Archive for October, 2007

6:35 am

Czech pride

For one of my classes, I brought in a Business Week article, Poland Tries to Reverse Brain Drain, thinking that the Czech Republic might have seen a similar effect after joining the EU. But no, while my students found the article interesting, they were also rather smug about insisting that, while it made perfect sense for Poles to leave their country, Czechs would never abandon their homeland to seek their fortunes overseas. Upon prodding a little bit, they did concede that, while they would never consider leaving the Czech Republic for good, they would maybe consider going abroad for a year or two, "just for the experience."

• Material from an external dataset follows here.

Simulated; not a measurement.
{"formula": "C28H26Si2", "space_group": "P-1", "property": "relaxed structure and formation energy", "method": {"name": "r²SCAN+rVV10", "program": "dft", "known_error": "On molecular and organic crystals with hydrogen in our tests, none with a Hubbard U, it put 14 formation energies 0.1 eV per atom below their measured enthalpies, and made volumes 5% too small, on average. Its competing phases and elements may have used any of our builds. Put on one zero, their energies agreed within 0.13 meV per atom in nine of ten, but about one magnetic run in fifty ended in another state."}, "notes": ["The hull is built from a list of measured and predicted phases of these elements, in the same method. Most of those were relaxed by a learned potential and then loosely by DFT, which in a few left the potential's cell as it was.", "The formation energy leaves out zero-point energy, which matters with so much hydrogen.", "The cohesive energy is relative to free atoms, and not to free molecules.", "An organic compound can lie far above the hull and still keep, since its bonds change only over high barriers.", "The groups are judged by their atoms' distances, and leave out bonds to metals.", "A label such as C1 counts that element's sites, in the structure's order.", "The formation energy is relative to diamond Si, graphite and H₂ molecules.", "Our list of phases has no other structure of this formula, so none was compared."], "caution": "Some of these results are doubtful; see the notes after them.", "values": {"formation_energy_eV_per_atom": 0.018, "energy_above_hull_meV_per_atom": 190, "cohesive_energy_eV_per_atom": 5.09, "band_gap_eV": 1.02, "gap_is_direct": false, "least_direct_gap_eV": 1.05, "density_g_per_cm3": 1.2, "volume_Å3_per_atom": 10.32, "magnetic_order": "none", "covalent_groups_of_non_metals_per_formula_unit": {"C28H26Si2": 1}, "dimensions_of_bonding": 0, "is_polar": false, "nearest_neighbours_Å": {"C–H": 1.08, "C–C": 1.22, "Si–C": 1.83}, "neighbours": {"Si": "4 C (1 at 1.83, 1 at 1.86 and 2 at 1.87 Å) [SiC₄ tetrahedron]", "C1": "1 C at 1.22 Å and 1 Si at 1.83 Å (C–C–Si 172°)", "C2, C6 and C7": "3 H at 1.09 Å and 1 Si at 1.86 to 1.87 Å", "C3, C5, C10 and C13": "1 H at 1.08 to 1.09 Å and 2 C at 1.37 to 1.44 Å (C–C–C 109 to 122°)", "C4": "2 C at 1.22 and 1.40 Å (180° apart)", "C8, C9, C11, C12 and C14": "3 C at 1.37 to 1.47 Å", "H1, H2, H3, H4, H5, H6, H7, H8, H9, H10, H11, H12 and H13": "1 C at 1.08 to 1.09 Å"}, "lowest_mixture_of_other_formulas": [{"formula": "CH4", "space_group": "I-43m", "share_of_atoms": 0.58, "formation_energy_eV_per_atom": -0.258, "structure_is_from": "the Materials Project"}, {"formula": "C", "share_of_atoms": 0.348}, {"formula": "SiC", "space_group": "P6_3mc", "share_of_atoms": 0.071, "formation_energy_eV_per_atom": -0.324, "structure_is_from": "the Materials Project"}], "energy_above_that_mixture_meV_per_atom": 190}, "measured": ["Measured at an unlisted temperature: a = 6.189 Å, b = 6.820 Å, c = 16.531 Å, α = 82.44°, β = 87.22° and γ = 63.22° (Chem.Commun., 2013; COD 7109189). The relaxed volume is 6.5% smaller. In the measured cell, the relaxed fractional coordinates put the farthest atom 0.74 Å from its measured place.", "Measured: volume 11.02 Å³/atom (296 K, diffraction)."], "structure": {"cell": {"a": 6.095, "b": 6.799, "c": 16.07, "alpha": 79.5, "beta": 86.06, "gamma": 61.92}, "sites": [["Si", "2i", 0.0026, 0.3385, 0.355], ["C", "2i", 0.0926, 0.7419, 0.7332], ["C", "2i", 0.1378, 0.5327, 0.3154], ["C", "2i", 0.1662, 0.6755, 0.9898], ["C", "2i", 0.181, 0.7952, 0.7858], ["C", "2i", 0.1886, 0.6511, 0.079], ["C", "2i", 0.2822, 0.5204, 0.5825], ["C", "2i", 0.2374, 0.078, 0.4226], ["C", "2i", 0.2669, 0.7955, 0.9385], ["C", "2i", 0.2807, 0.8559, 0.8464], ["C", "2i", 0.3047, 0.747, 0.1154], ["C", "2i", 0.3868, 0.8929, 0.9756], ["C", "2i", 0.4076, 0.8744, 0.0637], ["C", "2i", 0.4066, 0.9835, 0.8315], ["C", "2i", 0.4724, 0.0108, 0.9112], ["H", "2i", -0.0116, 0.3202, 0.7291], ["H", "2i", 0.0707, 0.6007, 0.9631], ["H", "2i", 0.1105, 0.5547, 0.1198], ["H", "2i", 0.1762, 0.5943, 0.3681], ["H", "2i", 0.2415, 0.4635, 0.5289], ["H", "2i", 0.1778, 0.9472, 0.4361], ["H", "2i", 0.3135, 0.4448, 0.2838], ["H", "2i", 0.3577, 0.6362, 0.5577], ["H", "2i", 0.3167, 0.7266, 0.1836], ["H", "2i", 0.2655, 0.116, 0.4831], ["H", "2i", 0.4277, 0.3734, 0.6215], ["H", "2i", 0.4173, 0.0082, 0.3919], ["H", "2i", 0.4475, 0.0512, 0.7697]], "relaxed_in": "r²SCAN+rVV10", "before_relaxation": {"source": "a measured one from the Crystallography Open Database", "space_group": "P-1", "cell": {"a": 6.189, "b": 6.82, "c": 16.531, "alpha": 82.44, "beta": 87.22, "gamma": 63.22}, "sites": [["Si", "2i", 0.0087, 0.3455, 0.3505], ["C", "2i", 0.103, 0.7276, 0.7351], ["C", "2i", 0.1167, 0.5495, 0.3131], ["C", "2i", 0.1683, 0.6774, 0.9855], ["C", "2i", 0.1873, 0.7813, 0.7875], ["C", "2i", 0.1888, 0.6603, 0.0717], ["C", "2i", 0.2382, 0.5501, 0.5773], ["C", "2i", 0.2683, 0.0949, 0.399], ["C", "2i", 0.2679, 0.7917, 0.9372], ["C", "2i", 0.2849, 0.8458, 0.8493], ["C", "2i", 0.3014, 0.7578, 0.1082], ["C", "2i", 0.3863, 0.8934, 0.9748], ["C", "2i", 0.4058, 0.8807, 0.0599], ["C", "2i", 0.4094, 0.9708, 0.8368], ["C", "2i", 0.4744, 0.0039, 0.9148], ["H", "2i", 0.0153, 0.3183, 0.7119], ["H", "2i", 0.0877, 0.6111, 0.9624], ["H", "2i", 0.1229, 0.5796, 0.1045], ["H", "2i", 0.1812, 0.5839, 0.3579], ["H", "2i", 0.1839, 0.5108, 0.5313], ["H", "2i", 0.2174, 0.9828, 0.4171], ["H", "2i", 0.241, 0.4902, 0.2736], ["H", "2i", 0.2883, 0.6628, 0.559], ["H", "2i", 0.3099, 0.7439, 0.1648], ["H", "2i", 0.3262, 0.1313, 0.4449], ["H", "2i", 0.3722, 0.422, 0.6035], ["H", "2i", 0.3958, 0.0409, 0.3602], ["H", "2i", 0.4459, 0.0253, 0.7862]]}}, "notes_on_the_results": {"notes": ["DFT reaches this structure both by itself and after a learned potential has taken the relaxation's first steps. No distortion of lower symmetry was looked for, except any that an order of spins or orbitals brings, so the crystal may be unstable against one.", "The crystal's relaxation moved far from the starting structure.", "Its volume ends 6% smaller than in the measured structure from which it began. The calculation leaves out thermal and zero-point expansion.", "The strongest bonds, judged by their lengths, form separate Si₂C₂₈H₂₆ groups, and the shortest contact between those is H–H at 2.10 Å. Between atoms other than H it is C–C at 3.32 Å.", "No moments survive from a start with parallel spins.", "The band gap is indirect, from the zone-boundary point k = (0, 0, 0.5) to the zone-boundary point k = (0.5, 0, −0.5). The least direct gap lies at the zone-boundary point k = (0.5, 0, −0.5). Here k is in the reciprocal axes of the conventional cell.", "In our tests on crystals of molecules, so narrow a gap in r²SCAN+rVV10 was typically 25 to 40% narrower than HSE06's, which may itself be too narrow."]}, "run_times": {"relaxation_and_ground_state": ["The learned potential PET-MAD, first guess at the structure, which DFT may not use (56 atoms): 25 s on 4 vCPUs (Intel Xeon).", "r²SCAN+rVV10 single point, 2 runs (56 atoms, spin-polarised): 13 s (16 k-points) and 24 s (24 k-points) on 16 vCPUs (Intel Xeon).", "r²SCAN+rVV10 relaxation, 5 runs (56 atoms): from 19 s (40 k-points, 2 steps) to 51 s (32 k-points, 14 steps) on 16 vCPUs (Intel Xeon), summing to 2.9 min.", "r²SCAN+rVV10 single point with band energies, 3 runs (56 atoms, 24 k-points): from 19 s (bands at 15 k-points) to 26 s (bands at 74 k-points) on 16 vCPUs (Intel Xeon), summing to 65 s.", "Together these used 75 vCPU-minutes."]}}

Another student, in a different class, pointed out to me that it’s very hard for Czechs to travel. After all, while there are some beautiful cities out there, there are so few that compare favorably with Prague!

10:06 am

Hot water is a privilege, not a right…

Most Prague districts are supplied with hot water from power stations and heating plants using centralized heat distribution. Unfortunately, maintenance is performed annually, which means residents must do without hot water for several days (typically 5 to 12) every year. Each district has its own schedule, so there isn’t a city-wide shortage of hot water, and most natives make do by heading for their gyms, instead.

This regularly scheduled maintenance, however, is apparently not the cause for the present absence of hot water in my flat, where we have been without hot water for very nearly a week now. I don’t know what the problem is: all I’ve heard from the landlord on the subject is "Damn technicians!".

I knew of course that things would be different outside the US; that was, in fact, part of the point of my leaving. But gosharoonie: I wasn’t expecting things to be this primitive!

1:37 pm

Czechs and Other Languages

I usually ask my students if they speak other languages (besides Czech and English). Almost all of them speak German, and there’s a smattering of other Slavic languages such as Slovenian or Croatian or Polish, and an occasional other language. Absolutely no one volunteers a knowledge of Russian: I always have to ask, "Didn’t you study Russian in school?", and the reluctant "yes" comes back.

While doing my TEFL course, we had a movie night one night and we saw Kolya. Before the movie, our Czech instructor directed us to notice not just the portrayal of life in the Czech Republic in the waning days of the Communist era, but also the thinly veiled hostility of Czechs towards Russians. Apparently, even 18 years past the Velvet Revolution, that hostility is still present.

None of my students has claimed much knowledge of French, and they are frequently impressed that I speak the language. French, they assure me, is a hard language: the pronunciation is so difficult.